I was having a discussion with one of my closest real-life friends about human sexuality. We were talking about another close real-life friend of mine. (Let us call him "Rob" and call her "Jane.") Now, both "Rob" and I are Christians, (“Rob” is Protestant and I am Catholic, not that it really matters.) Meanwhile, "Jane" identifies as atheist although she comes across more agnostic. She is open to the idea of a God existing, as well as ghosts, and all kinds of other supernatural phenomena, but isn't completely sure. To her, that's atheism. Meanwhile, for "Jane" agnosticism would entail that you believe in God and spiritual phenomena, you just do not know which religion is correct.

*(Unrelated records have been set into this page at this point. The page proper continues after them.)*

Ti2Ta5 (I4/mmm, No. 139) by DFT-r2SCAN → plasma frequency 4.89 eV, rms Fermi velocity 3.56 ×10⁵ m/s, resistivity times mean free path 7.96 ×10⁻¹⁶ Ω m², lowest plasma frequency 3.27 eV, highest plasma frequency 5.52 eV, resistivity times mean free path along best axis 6.20 ×10⁻¹⁶ Ω m²
LaZr2Rh2 (I4/mmm, No. 139) by DFT-r2SCAN → resistivity times mean free path along worst axis 24.7 ×10⁻¹⁶ Ω m²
Calculated properties

| formula | space group | case | functional | energy relative to the unstrained structure [meV atom⁻¹] | ⟨σ_∥⟩ (tension positive) [GPa] |
|---|---|---|---|---|---|
| Zn₃S₂Se | No. 156 | -1% isotropic strain within the (0001) plane | Stillinger-Weber (force field) | 1.711 | -1.335 |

DFT results

compound & space group & case & functional & V/N [Å³ per atom] & experiment \\
\hline
Na8Au2Te5Cl30 & P-1 & - & r²SCAN+rVV10 & 26.6 & - \\
Ca3 Li4 N6 Si2 & C2/m & - & r²SCAN+rVV10 & 11.1 & - \\
Cs1 Se5 Ta16 Te3 & Cm & - & r²SCAN+rVV10 & 24.3 & - \\
Na2 O3 Ti1 & Cmc2_1 & - & r2SCAN & 14.4 & - \\
Ga4 N16 Sb3 Ta1 Zn8 & P1 & - & r2SCAN & 12.4 & - \\
Sr2CaMg4Be2N6 & Cm & - & HSEsol & 13.6 & - \\
Pt4Ag3Au5 & P-3m1 & - & r2SCAN & 16.6 & - \\
Al6 Ni1 Si17 Ti12 & Amm2 & - & PBEsol & 14.2 & - \\
Li1 N4 Sc1 Ti2 & Ccc2 & - & HSE06 & 9.7 & - \\
Y2CoMnO6 & P21/c & - & HSE06 & 10.9 & - \\
Al1 Cu1 Li2 S5 Si1 & P1 & - & HSE06 & 19.0 & - \\
Li1 Sc3 Zn4 & I4_1/amd & nonmagnetic calculation & r2SCAN & 17.5 & - \\
CsMo3Se3 & P63/m & - & r²SCAN+rVV10 & 25.4 & - \\
t-tellurium & - & - & r²SCAN+rVV10 & 34.2 & volume 33.99 Å³/atom (diffraction) \\
Cu4 Nd1 P2 & R-3m & - & r2SCAN & 14.8 & Cu4 Nd1 P2 (Pnnm): volume 15.01 Å³/atom (diffraction) \\
ScCu4Al & F-43m & - & r2SCAN & 13.6 & - \\
As2 Be1 Si1 & Pmc2_1 & - & HSE06 & 18.8 & - \\
Ni1 O2 Zn1 & R-3m & - & r²SCAN+U & 9.4 & - \\
chalcopyrite GaAlAs2 & - & - & r²SCAN+rVV10 & 22.6 & - \\
Cd23 Mg6 Se30 Sn1 & P1 & - & HSEsol & 27.8 & - \\
rock-salt scandium antimonide & Fm-3m & - & r²SCAN+rVV10 & 25.1 & volume 25.14 Å³/atom (diffraction) \\
Sc7O6N2 & Fm-3m & - & r2SCAN & 11.6 & - \\
CsMg5H11 & P-421m & - & r²SCAN+rVV10 & 12.5 & - \\
Ac1 Al4 & Imma & - & r2SCAN & 22.5 & - \\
N_S + V_S (same atomic plane) in a free-standing 2H-MoS2 ML / rev-vdW-DF2 (remark: a lower bound, as the guest's own compounds aren't counted; not checked against measurements) / formation energy in charge state 0, Mo-rich conditions, with N in equilibrium with N2 gas 1.89 eV / formation energy in charge state 0, S-rich conditions, with N in equilibrium with N2 gas 4.57 eV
crystal  system  functional  remark  binding energy relative to the free atom (positive = bound) [eV]
a single Zn adatom on bare TiN(111), ending in Ti  unreacted with the surface  RPBE  the same calculation in r2SCAN+rVV10 missed its lab check; the slab's magnetism may be an artefact  1.21
isolated Mn adatom on the clean p(2×2) buckled-dimer Ge(100) surface  adsorbate–surface reactions permitted  rev-vdW-DF2  the same calculation in r2SCAN+rVV10 missed its lab check; an atom lies within the surface; it reacts with the surface, and a lower structure may well be missing  2.66
isolated Ta adatom on the clean p(2×2) buckled-dimer Si(100) surface  unreacted with the surface  r2SCAN+rVV10  this method missed its lab check; may include a change of the surface itself  6.87
Ni adatom on bare GaAs(110)  adsorbate–surface reactions permitted  rev-vdW-DF2  the same calculation in r2SCAN+rVV10 missed its lab check; an atom lies within the surface; it reacts with the surface, and a lower structure may well be missing; the program warned about an electronic state  3.90
a single Bi adatom on Ti(0001)  unreacted with the surface  RPBE  the same calculation in r2SCAN+rVV10 missed its lab check; the slab's magnetism may be an artefact  3.60
Mn adatom on bare GaN(10-10)  unreacted with the surface  HSE06+D3(BJ)//r2SCAN+rVV10  the same calculation in r2SCAN+rVV10 missed its lab check  2.24
single Co adatom on monolayer h-BN  unreacted with the surface  GGA-PBEsol  the same calculation in r2SCAN+rVV10 missed its lab check  0.90
a single Ir adatom on W(110), with half a layer of O in threefold hollows (2×1)  including any reaction with the surface  GGA-PBEsol  the same calculation in r2SCAN+rVV10 missed its lab check; it reacts with the surface, and a lower structure may well be missing  6.95
single Ti adatom on α-cristobalite SiO2(101) with 4.9 single silanols per nm²  unreacted with the surface  rev-vdW-DF2  the same calculation in r2SCAN+rVV10 missed its lab check  1.23
W adatom on bare InP(110)  adsorbate–surface reactions permitted  rev-vdW-DF2  the same calculation in r2SCAN+rVV10 missed its lab check; it reacts with the surface, and a lower structure may well be missing  6.10
isolated Au atom on pristine W2N(001) (tetragonal, prototype β-Mo2N)  unreacted with the surface  r2SCAN+rVV10  this method missed its lab check; the slab's magnetism may be an artefact; the surface is metastable, as it has a lower form  4.22
a single Mo adatom on monolayer 1T-SnS2  unreacted with the surface  rev-vdW-DF2  the same calculation in r2SCAN+rVV10 missed its lab check  4.89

In any case, we were discussing how I sent "Rob" a story to listen to; a Stephen King audio recording entitled "The Raft." It seems "Rob" found himself disturbed by the sexual content in the story, which to me was not that out there. In one scene, a character observes a woman's form as she sleeps, and feels aroused, before a creature attacks her. It is a clever horror device, common in Giallo, where the audience is first enticed with the promise of eroticism, and then abruptly is faced with the horrific. "Rob" reacted as if the passage was pornographic and weird in a fetishist sense, while to “Jane” and I, it was simply a male feeling attraction towards a female. “Jane” suggested to me that this is probably because “Rob” is a Christian, and they tend to be very non-sexual and disturbed by any mention of sexual matters. “What about me?” I asked. She replied that I am very much the same way, even though I mix sexual imagery into my artwork, and I've shown her it. Despite this, she still seems to think of me as very non-sexual. At first, I thought she was making a stereotype about Christians, but regardless, it set me to thinking. The more I thought about my time online, the more I noticed that porn/fetish artists are predominantly atheists/materialists. Perhaps the stereotype is true. Are religious or spiritual people are less sexual? Perhaps this is because we are more concerned with matters of the spirit than matters of the flesh? Perhaps it is because we don't engaged in sexuality except under certain conditions such as marriage so it doesn't have as much of a chance to develop?

With that in mind, I am curious; how many people out there who are comfortable with sexuality and mix it into their art have religious or spiritual beliefs? I am not talking strictly about mainstream Christianity here. Are you Muslim, Jewish, New Age, Hindu, Mormon, etc? Do you even simply maintain a belief in the soul or God/A Higher Power? Just thought it was an interesting food for thought, as I do not think having a religious/spiritual aspect to your life and a sexual one are mutually exclusive. In fact, this was a very interesting video about how sexuality might work in Heaven, according to one Biblical interpretation. According to this interpretation, Heaven might actually be a hippy-esque "free love" society, which stands in stark contrast to many Christians' anti-sexual attitude. http://www.youtube.com/watch?v=kGLM2TFa6mA *

To conclude, is anyone is interested in talking about spirituality, and how it relates to sex? If so, what are your thoughts on this video? Is there sex after death? How does it work? Is this person right, or is he wrong? In addition, do you have any difficulties reconciling your spiritual identity with your sexual identity? How do you resolve the two things? Or is there no contradiction for you? For you, is sex a form of spiritual expression? Or is it very separate from that? Perhaps this could be the beginnings of an interesting dialogue; it is not something I have ever seen discussed before in this community.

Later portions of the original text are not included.